Drug dealer has appeal rejected

Drug dealer has appeal rejected

Joshua Samuel Gill (20) was sentenced to two years’ youth detention in October after admitting a string of drug offences.

He appeared before the Court of Appeal this week to appeal against the sentence. His lawyer, Advocate Rebecca Morley-Kirk, argued that he had not been given enough credit for his mitigation and that several factors, including his age and strong work ethic, had not been taken fully into account.

Probation reports at the time said that Gill was a suitable candidate for community service.

Gill was initially stopped following a routine road check on 8 December 2017. When the driver of the vehicle Gill was travelling in opened the window, the officer noted a smell of cannabis and a search of the vehicle subsequently found what the police suspected was herbal cannabis, which Gill later admitted was his.

Gill’s home was also searched and 3½ bars of cannabis resin were discovered. He later gave police officers the pin code to unlock his phone, which was then analysed. A string of message relating to supplying or offering to supply drugs was found.

The court heard that Gill had supplied friends with 33 ecstasy tablets, two grams of MDMA powder as well as cannabis, and had also tried to source cocaine.

Advocate Morley-Kirk cited several other cases involving similar circumstances where community-service orders were imposed. Just a month before Gill’s sentencing, a teenager who admitted importing more than 300 ecstasy tablets and 50 grams of MDMA, with the intent to supply, was spared jail.

It was suggested by Advocate Morley-Kirk that the initial sentencing had been ‘manifestly excessive’ and she sought to have the sentence quashed and replaced with a community-service order.

She said Gill was a young man, had entered early guilty pleas, had co-operated with the police during the investigation and said that the amounts of the drugs involved were relatively small. She suggested that the way the court handled the sentence suggested it was ‘predisposed to treating this offence more seriously than it actually was’.

However, Crown Advocate Conrad Yates said that the starting point for such offending would generally be a seven-year custodial sentence and that sufficient weight had been given to those factors in suggesting a 2½-year sentence. He said: ‘The court felt that the Crown’s conclusions were already generous and already allowed quite a substantial discount.’

He added that the Royal Court additionally took another six months off the Crown’s suggested sentence as further credit for Gill’s co-operation.

In refusing the appeal, Commissioner Julian Clyde-Smith, presiding, said that the sentence had not been too harsh and fell within appropriate sentencing guidelines.

‘It can’t be contended that the court was wrong in principle,’ he said. ‘We do find this a very sad case both for the defendant and his family, but this is an appeal court.
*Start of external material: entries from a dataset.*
Simulation summary

1. one Pt atom on free-standing monolayer 1T-HfS2 with one S vacancy in the upper face: rev-vdW-DF2 on r2SCAN+rVV10 geometries (remark: not checked against measurements) penetration barrier from above, relative to the landing site 2.89 eV, activation energy for passing through the sheet from below, starting from the landing site 0.80 eV
2. lone aluminum (Al) atom on free-standing pristine monolayer 1H-WSe2, lattice stretched 2% in both in-plane directions: r2SCAN+rVV10 (remark: not checked against measurements; the saddle is unconfirmed) permeation barrier across the sheet, referenced to the landing site 1.72 eV
3. single Mo atom on suspended pristine graphene, 4% biaxial tension applied: rev-vdW-DF2 on r2SCAN+rVV10 geometries (remark: not checked against measurements; assumes that the spin changes freely) permeation barrier across the sheet, referenced to the landing site 4.26 eV
4. one silver atom on free-standing monolayer 1H-MoS2 with oxygen in place of one sulfur of the upper face: r2SCAN+rVV10 (remark: not checked against measurements) penetration barrier from above, relative to the landing site 6.15 eV, activation energy for passing through the sheet from below, starting from the landing site 6.07 eV
5. one Pt atom on free-standing monolayer h-BN with a single B vacancy, at 6% biaxial tension: r2SCAN+rVV10 (remark: not checked against measurements; leaving the opening costs more) permeation barrier across the sheet, referenced to the landing site 0.38 eV
6. one In atom on free-standing monolayer h-BN with a V_B + 3 O complex (single B vacancy, 3 rim atoms replaced by O): RPBE on r2SCAN+rVV10 geometries (remark: not checked against measurements) permeation barrier across the sheet, referenced to the landing site 4.92 eV
7. Y adatom on a free-standing 1T-SnS2 monolayer containing a single top-layer S vacancy: HSE06+rVV10 on r2SCAN+rVV10 geometries (remark: not checked against measurements; a trap on the path costs more to leave; from below, a trap on the path costs more to leave) penetration barrier from above, relative to the landing site 0.73 eV, activation energy for passing through the sheet from below, starting from the landing site 1.67 eV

‘We find there are no grounds that we can find that the sentence imposed by the sentencing court was manifestly excessive. Leave to appeal is therefore refused.

‘We would like to reiterate that for any young person to get in to the supply of drugs is a very serious matter and will be treated as such by court.’

Jurats Paul Nicolle, Collette Crill, Jane Ronge, Geoffrey Fisher and Suzanne Marrett-Crosby were sitting.